We have to first see what is the value addition of the strategic partner who wants to do business.
You mentioned that you already have some proposals which have come in.
Those interested have come in.
What are the profiles of those who have expressed interest? What about the content backing?
They are largely technology companies. They have some content but not enough for Indian diaspora per se.
You expect the entire process to be completed in six months?
We are expecting at least binding offers to come in and binding deals to happen by that time. Depending on the profile of the strategic partner, we may need certain regulatory approvals which may take slightly longer.
The entertainment sector is allowed 100 percent foreign direct investment. Are you open to increasing the foreign stake, if the partner says so?
At this stage, no. We are looking at an equal partnership, given that we have managed to build the business to this level on our own. I would expect any strategic partner to show us that respect, that we are capable of addressing the South Asian market in a manner that we can continuously expand. The value which they add to us to take us beyond the South Asia.
To make Zee Entertainment a tech media company, you need to invest in technology. Will the promoters bring in capital for that purpose?
So, the tech part of the business is done by the step-down subsidiary, which is Zee5. From that perspective, the promoter may choose to bring capital back into the business or we can dilute down to subsidiary level giving higher control to the strategic player through a step-down approach.
So, why not look for a strategic partner for Zee5 rather than Zee Entertainment?
Because of the intricacies of content linkages between the two. Zee5’s dependence on content is largely through Zee. Therefore, the times that the strategic partner at Zee5 level would want, it is easier for us to bring someone at Zee level who buys the story of Zee5 along with Zee Entertainment.
What is the new priority of capital allocation for Essel Group?
Essel Group considers lot of business going forward. It is a large family. Therefore, I am not at liberty to diverge those things. We did (in the statement) talk about the reconsidered business - the semiconductors business. But there are enough other new age tech businesses which the group would like to consider.
The essel group conversation should be another discussion. It is not linked to the Zee entertainment discussion.
It (Zee and Essel) is linked, in the sense that your entire foray into another segment is backed by a strong balance sheet of Zee, in terms of shares which are pledged. Every rating agency says that it is backed by a flagship brand.
No, the two are not linked.
If the rating agency says that then they are judging the company in a wrong manner. The pledge does stand, and they have gone up beyond what is comfortable levels for us. We have already put in a plan for de-leveraging group from pledge levels which are the assets which are being divested. From that perspective, the two are to be considered independent.
How big is the Essel Group (promoter group) in terms of revenue and debt? There will be questions raised about why it is happening.

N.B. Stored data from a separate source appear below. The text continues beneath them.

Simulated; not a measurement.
{"formula": "V5Cr6Al", "space_group": "Immm", "property": "plasma frequency and Fermi velocity", "method": {"name": "r²SCAN", "program": "The DFT code and BoltzTraP2 26.3.1", "known_error": "In our tests on 28 metals, its plasma frequencies missed the measured ones by 13% in the median and were mostly too high, most of all in the magnets Fe and FeSn, at 1.7 and 2.6 times the measured."}, "notes": ["BoltzTraP2 interpolated the bands from 221 irreducible k-points. The sums over the Fermi surface are at 300 K, without spin–orbit coupling. The plasma frequency is Drude's, unscreened. All electrons are taken to have one mean free path λ, which isn't calculated. Correlations that make electrons heavier are left out.", "These are the figures of the magnetic order that is given, and can change much with that order.", "The remaining notes are on the crystal's structure and ground state.", "r²SCAN puts the magnetic metals Cr, Fe and Co too low in energy beside many of their compounds, so one that has been made can seem unstable, most of all where that element is among its competing phases.", "r²SCAN can give a metal moments that are too large, or that the real one lacks, and can choose the wrong order."], "values": {"plasma_frequency_eV": 3.34, "rms_fermi_velocity_1e5_m_per_s": 2.81, "resistivity_times_mean_free_path_1e-16_ohm_m2": 13.6, "lowest_plasma_frequency_eV": 2.85, "highest_plasma_frequency_eV": 3.97, "resistivity_times_mean_free_path_along_best_axis_1e-16_ohm_m2": 10.1, "resistivity_times_mean_free_path_along_worst_axis_1e-16_ohm_m2": 17.8, "spin_polarisation_of_current_percent": -11}, "structure": {"cell": {"a": 4.245, "b": 5.955, "c": 12.539}, "sites": [["V", "2a", 0, 0, 0], ["V", "4i", 0, 0, 0.3356], ["V", "4j", 0.5, 0, 0.1668], ["Cr", "4h", 0, 0.261, 0.5], ["Cr", "8l", 0, 0.2434, 0.1711], ["Al", "2d", 0.5, 0, 0.5]], "relaxed_in": "r²SCAN", "starting_structure": "a calculated one from the Alexandria database"}, "ground_state": {"method": "r²SCAN", "program": "dft", "energy_above_hull_meV_per_atom": 76, "magnetic_order": "ferrimagnetic"}, "notes_on_the_results": {"notes": ["The plasma frequency is 3.97 eV along b, 3.08 along a and 2.85 along c, with a root mean square of 3.34.", "The resistivity times λ is 10.1 × 10⁻¹⁶ Ω m² along b, 15.5 along a and 17.8 along c, with a harmonic mean of 13.6.", "The mean plasma frequency is 2.23 eV for the majority spin and 2.48 eV for the minority spin, which add in squares. In these sums the two spins have 0.13 and 0.58 states per eV and atom, with root-mean-square velocities of 4.35 and 2.31 × 10⁵ m/s. With one relaxation time, the current's spin polarisation is 11%, in favour of the minority spin."]}, "run_times": {"this_property": ["r²SCAN single point with band energies, 3 runs (12 atoms, 560 k-points, spin-polarised): from 23 s (bands at 93 k-points) to 37 s (bands at 320 k-points) on 16 vCPUs (AMD EPYC), summing to 87 s.", "BoltzTraP2, band interpolation and Boltzmann transport, 2 runs (12 atoms, 18 bands): 7 s (93 irreducible k-points) and 8 s (221 irreducible k-points) on 4 vCPUs (AMD EPYC).", "Together these used 24 vCPU-minutes."]}}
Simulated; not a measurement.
{"formula": "ScNb2Ga4", "space_group": "I4/mmm", "property": "electric field gradients and quadrupole couplings", "method": {"name": "r²SCAN", "program": "dft", "known_error": "In our tests on 74 crystals, 83 quadrupole couplings of various elements lay typically 10% from the measured ones, and within 25% four times in five, though small ones can be far off."}, "notes": ["The gradients are for atoms at rest. Vzz is the tensor's principal value of largest size. A coupling is the size of eQVzz/h, for the isotope's tabulated quadrupole moment Q (Stone, IAEA, INDC(NDS)-0833, 2021)."], "caution": "Some of these results are doubtful; see the notes after them.", "values": {"sites": {"Sc": {"Vzz_1e21_V_per_m2": 3.52, "asymmetry": 0.0, "isotope": "45Sc", "quadrupole_coupling_size_MHz": 18.7, "highest_NQR_line_MHz": 4.01}, "Nb": {"Vzz_1e21_V_per_m2": -9.53, "asymmetry": 0.0, "isotope": "93Nb", "quadrupole_coupling_size_MHz": 73.7, "highest_NQR_line_MHz": 12.3}, "Ga": {"Vzz_1e21_V_per_m2": -9.43, "asymmetry": 0.07, "Vzz_axis": "at right angles to c", "isotope": "69Ga", "quadrupole_coupling_size_MHz": 39.0, "highest_NQR_line_MHz": 19.5}}}, "structure": {"cell": {"a": 6.606, "c": 5.541}, "sites": [["Sc", "2a", 0, 0, 0], ["Nb", "4d", 0, 0.5, 0.25], ["Ga", "8h", 0.3015, 0.3015, 0]], "relaxed_in": "r²SCAN", "starting_structure": "a calculated one from the Alexandria database"}, "ground_state": {"method": "r²SCAN", "program": "dft", "energy_above_hull_meV_per_atom": 8, "magnetic_order": "none"}, "notes_on_the_results": {"notes": ["Among the atoms of Ga, Vzz lies along 2 different directions.", "By Löwdin's projections, Ga's p orbital along the axis of Vzz holds 0.87 electrons, and the two across it 0.73 each on average. These counts move charge from anions to cations, so they compare only between sites with like neighbours, and to about 0.03 electron. In our tests an imbalance of under 0.2 electron followed the gradient poorly.", "At Sc and Nb, a coarser mesh of k-points may change the gradient by up to a quarter, or by 0.04 × 10²¹ V/m² where it is small."]}, "run_times": {"this_property": ["r²SCAN single point with electric field gradients (7 atoms, 15×15×15 k-mesh): 11 s on 16 vCPUs (AMD EPYC).", "r²SCAN single point with electric field gradients (7 atoms, 1,536 k-points): 24 s on 4 vCPUs (AMD EPYC).", "r²SCAN single point (7 atoms, 9×9×9 k-mesh): 17 s on 4 vCPUs (AMD EPYC).", "Together these used 5.7 vCPU-minutes."]}}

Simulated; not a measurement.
{"formula": "Ba3Sr4Sn4", "space_group": "Immm", "property": "Mössbauer parameters", "of": {"nucleus": "119Sn"}, "method": {"name": "r²SCAN", "program": "dft", "known_error": "In our tests its isomer shifts missed 27 measured ones by 0.12 mm/s on average, and its splittings were typically a quarter off, and too large for tin(II)."}, "notes": ["The parameters are for atoms at rest. Velocities are for the γ ray of 23.87 keV. The splitting has the sign of eQVzz, for the excited level's tabulated quadrupole moment Q of −132 mb (Stone, IAEA, INDC(NDS)-0833, 2021). A site's number counts its element's sites in the structure's order.", "The isomer shift is against CaSnO₃ or SnO₂, from the density at the nucleus by a straight line that is fitted to the measured shifts of 27 sites. How well it ranks similar crystals hasn't been tested.", "Spin–orbit coupling is left out, which can move the gradients at and beside Sn. In our tests it moved some heavy elements' by next to nothing, and Bi's in Bi₂Se₃ by over half."], "caution": "The crystal's structure or ground state is in some doubt; see the notes after the results.", "values": {"sites": {"Sn1": {"isomer_shift_mm_per_s": 1.93, "quadrupole_splitting_mm_per_s": -2.13, "Vzz_1e21_V_per_m2": 25.1, "asymmetry": 0.36, "Vzz_axis": "along b (towards a neighbouring Sn)"}, "Sn2": {"isomer_shift_mm_per_s": 1.86, "quadrupole_splitting_mm_per_s": -0.52, "Vzz_1e21_V_per_m2": 6.0, "asymmetry": 0.54, "Vzz_axis": "along c"}}, "mean_isomer_shift_mm_per_s": 1.9}, "structure": {"cell": {"a": 5.522, "b": 8.72, "c": 18.664}, "sites": [["Ba", "2a", 0, 0, 0], ["Ba", "4j", 0.5, 0, 0.3961], ["Sr", "8l", 0, 0.2856, 0.3262], ["Sn", "4h", 0, 0.1749, 0.5], ["Sn", "4i", 0, 0, 0.2065]], "relaxed_in": "r²SCAN", "starting_structure": "a calculated one from the Alexandria database"}, "ground_state": {"method": "r²SCAN", "program": "dft", "energy_above_hull_meV_per_atom": 47, "magnetic_order": "none"}, "notes_on_the_results": {"notes": ["By Löwdin's projections, Sn1's valence shell holds 1.39 s and 3.16 p electrons, of which the p orbital along the axis of Vzz holds 0.81 electrons, and the two across it 1.17 each on average; Sn2's valence shell holds 1.34 s and 3.43 p electrons, of which the p orbital along the axis of Vzz holds 1.10 electrons, and the two across it 1.16 each on average. These counts move charge from anions to cations, so they compare only between sites with like neighbours, and to about 0.03 electron. In our tests such counts followed large changes of a gradient, but not always those of about 10%. In a few test crystals an s electron was worth about +3.6 mm/s of shift, and a p electron −0.4.", "The remaining notes are on the crystal's structure and ground state.", "In r²SCAN, a gap as narrow as this crystal's is often half the real one, or less."]}, "run_times": {"this_property": ["r²SCAN single point with electric field gradients (11 atoms, 96 k-points): 21 s on 4 vCPUs (AMD EPYC).", "r²SCAN single point (11 atoms, 96 k-points): 28 s on 4 vCPUs (AMD EPYC).", "Together these used 3.3 vCPU-minutes."]}}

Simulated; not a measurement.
{"formula": "K3BAs2", "space_group": "C2/c", "property": "surface energy and band edges", "of": {"face": "(1 1 0)", "termination": "As, with K at 0.37 Å beneath it as cut"}, "method": {"name": "r²SCAN+rVV10 on a slab, with HSE06 for the band edges that are marked so", "program": "dft", "known_error": "In our tests on ten faces, ionisation energies were on average 0.4 eV off in HSE06 and 0.8 in r²SCAN, and up to 1.1 and 1.7 too low (MgO), and seven faces' affinities 0.3 and 0.4 eV off on average, and up to 0.9 and 1.2; the surface energy is untested."}, "notes": ["The band edges are the crystal's own, and leave out the face's states in the gap.", "The slab is bare and stoichiometric. A learned potential (PET-OMat) chose its cut and starting positions, from which r²SCAN+rVV10 relaxed it, with its middle held. A reconstruction may have been missed.", "The remaining notes are on the crystal's structure and ground state.", "The gap in r²SCAN+rVV10 is typically 20 to 30% too narrow, by our tests."], "structure": {"cell": {"a": 9.483, "b": 8.987, "c": 9.194, "beta": 111.88}, "sites": [["K", "4e", 0, 0.1475, 0.25], ["K", "8f", 0.2025, 0.4467, 0.982], ["B", "4e", 0, 0.7838, 0.25], ["As", "8f", 0.1324, 0.2214, 0.6424]], "relaxed_in": "r²SCAN+rVV10", "starting_structure": "a calculated one from the Materials Project", "slab": {"atoms": 36, "thickness_A": 18.9, "surface_cell": {"a": 6.53, "b": 9.19, "gamma": 105.7}}}, "values": {"surface_energy_J_per_m2": 0.42, "ionisation_energy_eV": 3.76, "electron_affinity_eV": 1.95, "ionisation_energy_hse06_eV": 3.91, "electron_affinity_hse06_eV": 1.81, "gap_at_face_eV": 1.69, "empty_surface_states_below_conduction_bottom_eV": 0.13, "tensile_surface_stress_averaged_over_directions_N_per_m": -0.1, "outer_atoms_move_out_from_slab_middle_A": {"As": -0.22}}, "ground_state": {"method": "r²SCAN+rVV10", "program": "dft", "energy_above_hull_meV_per_atom": 0, "magnetic_order": "none"}, "notes_on_the_results": {"notes": ["The cut breaks 10.4 K–As (3.34 to 3.55 Å) and 6.9 K–B (3.27 to 3.32 Å) bonds per nm², besides 8.6 K–K (3.48 to 4.21 Å) and 6.9 K–As (3.80 Å) contacts, for the two new faces together.", "Another cut of this face gives 0.33 J/m²."]}, "run_times": {"this_property": ["The learned potential PET-OMat, first guess at the structure, which DFT may not use (12 atoms): 8 s on 4 vCPUs (AMD EPYC).", "The learned potential PET-OMat, screening and relaxations of candidate slabs, 3 runs (at most 128 atoms): from 38 s (1 face) to 7.4 min (16 faces) on 16 vCPUs (AMD EPYC), summing to 8.9 min.", "r²SCAN+rVV10 relaxation in a fixed cell, 8 runs (cell with vacuum): from 13 s (24 atoms, 6 k-points, 4 steps) to 29 s (36 atoms, 6 k-points, 5 steps) on 16 vCPUs (AMD EPYC), summing to 2.9 min.", "r²SCAN+rVV10 single point, 8 runs (cell with vacuum): from 9 s (24 atoms, 16 k-points) to 31 s (36 atoms, 16 k-points) on 16 vCPUs (AMD EPYC), summing to 2.4 min.", "r²SCAN+rVV10 single point, 7 runs: from 12 s (12 atoms, 48 k-points) to 56 s (24 atoms, 4 k-points, cell with vacuum) on 4 vCPUs, summing to 4.1 min.", "r²SCAN+rVV10 single point with band energies, 4 runs (36 atoms, cell with vacuum): from 44 s (16 k-points, bands at 20 k-points) to 55 s (12 k-points, bands at 17 k-points) on 16 vCPUs (AMD EPYC), summing to 3.2 min.", "r²SCAN+rVV10 single point with band energies, 2 runs (12 atoms, bands at 1 k-point): 28 s (30 k-points) and 30 s (45 k-points) on 4 vCPUs (Intel Xeon).", "HSE06 single point with band energies (12 atoms, 45 k-points, bands at 3 k-points): 23 s on 16 vCPUs (AMD EPYC).", "HSE06 single point, 4 runs (24 atoms, 4 k-points, cell with vacuum): 25 to 33 s each on 16 vCPUs (AMD EPYC), summing to 2.0 min.", "Together these used 5.6 vCPU-hours.", "These runs were for 4 cuts of its faces together."]}}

If people have made up their minds about why things are happening for a certain reason, then I can’t help it. I am trying to project that this is happening because we want to bring in a strategic partner for the betterment of Zee Entertainment. If you can’t believe, I can’t help.
Is this stake sale in any way linked to a broader succession plan within the group?
It is a large group and we have a lot of family members. We will diversify into several businesses going forward. We are not going to stop at where we are today. So, for that if the capital allocation needs to realign,then we will realign.
How confident are you of the kind of technology that partners who may envisage interest will bring on the table? Will global reach and technology be the key points of discussion?
Those two will be prime objectives. The bidding is a separate matter. Our first alignment will be who brings most value from the two angles of technology as well as the global reach for us. That will be the deciding factor.
Is there a model like Netflix to guide?
It is too early to talk about those details. We can divulge more as the things progress further.